## [Exercise requirements]
Print out every entry, keeping each line identical to the original.

(Stored data entries)
Computed values

According to HSE06, TlAc(BO3)2 (#15) has a calculated direct band gap of 2.98 eV, a calculated SOC-corrected band gap of 2.65 eV and a calculated minimum direct band gap with spin-orbit coupling of 2.97 eV.

At the HSE06 level, LiZnPdF6 (#102) shows a calculated direct band gap of 2.37 eV.

When Ba2In2O5 (Ima2) is measured, the optical gap is 2.94 eV (at an unstated temperature, by diffuse reflectance spectroscopy, on a polycrystal). According to GW (G0W0 from r²SCAN), Ba2In2O5 (#15) has a calculated direct band gap of 2.42 eV, a quasiparticle residue at the top of the valence band of 0.76, a CBM quasiparticle weight Z of 0.82, a calculated SOC-corrected band gap of 2.42 eV and a calculated minimum direct band gap with spin-orbit coupling of 2.42 eV.

Measurements on AlH3 (R-3c) find an optical gap of 3.72 eV (powder, UV-vis diffuse reflectance absorption edge). At the HSE06 level, α′-AlH3 shows a calculated direct band gap of 4.49 eV and a calculated SOC-corrected band gap of 4.06 eV.

At the HSE06 level, perovskite CsCaH3 shows a calculated direct band gap of 4.30 eV and a calculated SOC-corrected band gap of 4.26 eV.

At the r2SCAN level, CeGaSbO6 (#163) shows a calculated direct band gap of 1.88 eV and a calculated SOC-corrected band gap of 1.77 eV.

At the HSE06 level, RbAu(SO4)2 (#12) shows a calculated direct band gap of 2.96 eV, a calculated SOC-corrected band gap of 3.05 eV and a calculated minimum direct band gap with spin-orbit coupling of 3.05 eV.

According to HSE06, Na5YW4O16 (#88) has a calculated direct band gap of 6.19 eV, a calculated SOC-corrected band gap of 6.15 eV and a calculated minimum direct band gap with spin-orbit coupling of 6.15 eV.

According to HSE06, BaAlBO4 (Cm) has a calculated direct band gap of 6.10 eV and a calculated SOC-corrected band gap of 6.06 eV.

According to HSE06, K2PmTbSe4 (#10) (remark: 4f levels left out) has a calculated direct band gap of 2.64 eV.

At the HSE06 level, triclinic SmBO3 (remark: 4f levels left out) shows a calculated direct band gap of 7.10 eV.

At the HSE06 level, Tl3Nd2DyS6 (#12) (remark: 4f levels left out) shows a calculated direct band gap of 2.67 eV, a calculated SOC-corrected band gap of 2.17 eV and a calculated minimum direct band gap with spin-orbit coupling of 2.50 eV.

At the r2SCAN level, Rb3K2TlF6 (#12) shows a calculated direct band gap of 4.69 eV and a calculated SOC-corrected band gap of 4.39 eV.

At the HSE06 level, Ba2BeAs2 (Ibam) shows a calculated direct band gap of 1.12 eV and a calculated SOC-corrected band gap of 1.05 eV.

At the HSE06 level, HfTaN3 (#62) shows a calculated direct band gap of 0.53 eV, a calculated SOC-corrected band gap of 0.55 eV and a calculated minimum direct band gap with spin-orbit coupling of 0.55 eV.

At the HSE06 level, Rb2KEuI6 (#12) shows a calculated direct band gap of 0.76 eV.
DFT-r2SCAN predicts that a neutral P monovacancy (site 1 of 3) in In3P2As [#5] (36-atom cell) has a mean outward shift of the defect site's first shell of neighbours of -0.273 Å and a largest shift of a host atom of 0.418 Å.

## [Exercise output]
Computed values

According to HSE06, TlAc(BO3)2 (#15) has a calculated direct band gap of 2.98 eV, a calculated SOC-corrected band gap of 2.65 eV and a calculated minimum direct band gap with spin-orbit coupling of 2.97 eV.

At the HSE06 level, LiZnPdF6 (#102) shows a calculated direct band gap of 2.37 eV.

When Ba2In2O5 (Ima2) is measured, the optical gap is 2.94 eV (at an unstated temperature, by diffuse reflectance spectroscopy, on a polycrystal). According to GW (G0W0 from r²SCAN), Ba2In2O5 (#15) has a calculated direct band gap of 2.42 eV, a quasiparticle residue at the top of the valence band of 0.76, a CBM quasiparticle weight Z of 0.82, a calculated SOC-corrected band gap of 2.42 eV and a calculated minimum direct band gap with spin-orbit coupling of 2.42 eV.

Measurements on AlH3 (R-3c) find an optical gap of 3.72 eV (powder, UV-vis diffuse reflectance absorption edge). At the HSE06 level, α′-AlH3 shows a calculated direct band gap of 4.49 eV and a calculated SOC-corrected band gap of 4.06 eV.

At the HSE06 level, perovskite CsCaH3 shows a calculated direct band gap of 4.30 eV and a calculated SOC-corrected band gap of 4.26 eV.

At the r2SCAN level, CeGaSbO6 (#163) shows a calculated direct band gap of 1.88 eV and a calculated SOC-corrected band gap of 1.77 eV.

At the HSE06 level, RbAu(SO4)2 (#12) shows a calculated direct band gap of 2.96 eV, a calculated SOC-corrected band gap of 3.05 eV and a calculated minimum direct band gap with spin-orbit coupling of 3.05 eV.

According to HSE06, Na5YW4O16 (#88) has a calculated direct band gap of 6.19 eV, a calculated SOC-corrected band gap of 6.15 eV and a calculated minimum direct band gap with spin-orbit coupling of 6.15 eV.

According to HSE06, BaAlBO4 (Cm) has a calculated direct band gap of 6.10 eV and a calculated SOC-corrected band gap of 6.06 eV.

According to HSE06, K2PmTbSe4 (#10) (remark: 4f levels left out) has a calculated direct band gap of 2.64 eV.

At the HSE06 level, triclinic SmBO3 (remark: 4f levels left out) shows a calculated direct band gap of 7.10 eV.

At the HSE06 level, Tl3Nd2DyS6 (#12) (remark: 4f levels left out) shows a calculated direct band gap of 2.67 eV, a calculated SOC-corrected band gap of 2.17 eV and a calculated minimum direct band gap with spin-orbit coupling of 2.50 eV.

At the r2SCAN level, Rb3K2TlF6 (#12) shows a calculated direct band gap of 4.69 eV and a calculated SOC-corrected band gap of 4.39 eV.

At the HSE06 level, Ba2BeAs2 (Ibam) shows a calculated direct band gap of 1.12 eV and a calculated SOC-corrected band gap of 1.05 eV.

At the HSE06 level, HfTaN3 (#62) shows a calculated direct band gap of 0.53 eV, a calculated SOC-corrected band gap of 0.55 eV and a calculated minimum direct band gap with spin-orbit coupling of 0.55 eV.

At the HSE06 level, Rb2KEuI6 (#12) shows a calculated direct band gap of 0.76 eV.
DFT-r2SCAN predicts that a neutral P monovacancy (site 1 of 3) in In3P2As [#5] (36-atom cell) has a mean outward shift of the defect site's first shell of neighbours of -0.273 Å and a largest shift of a host atom of 0.418 Å.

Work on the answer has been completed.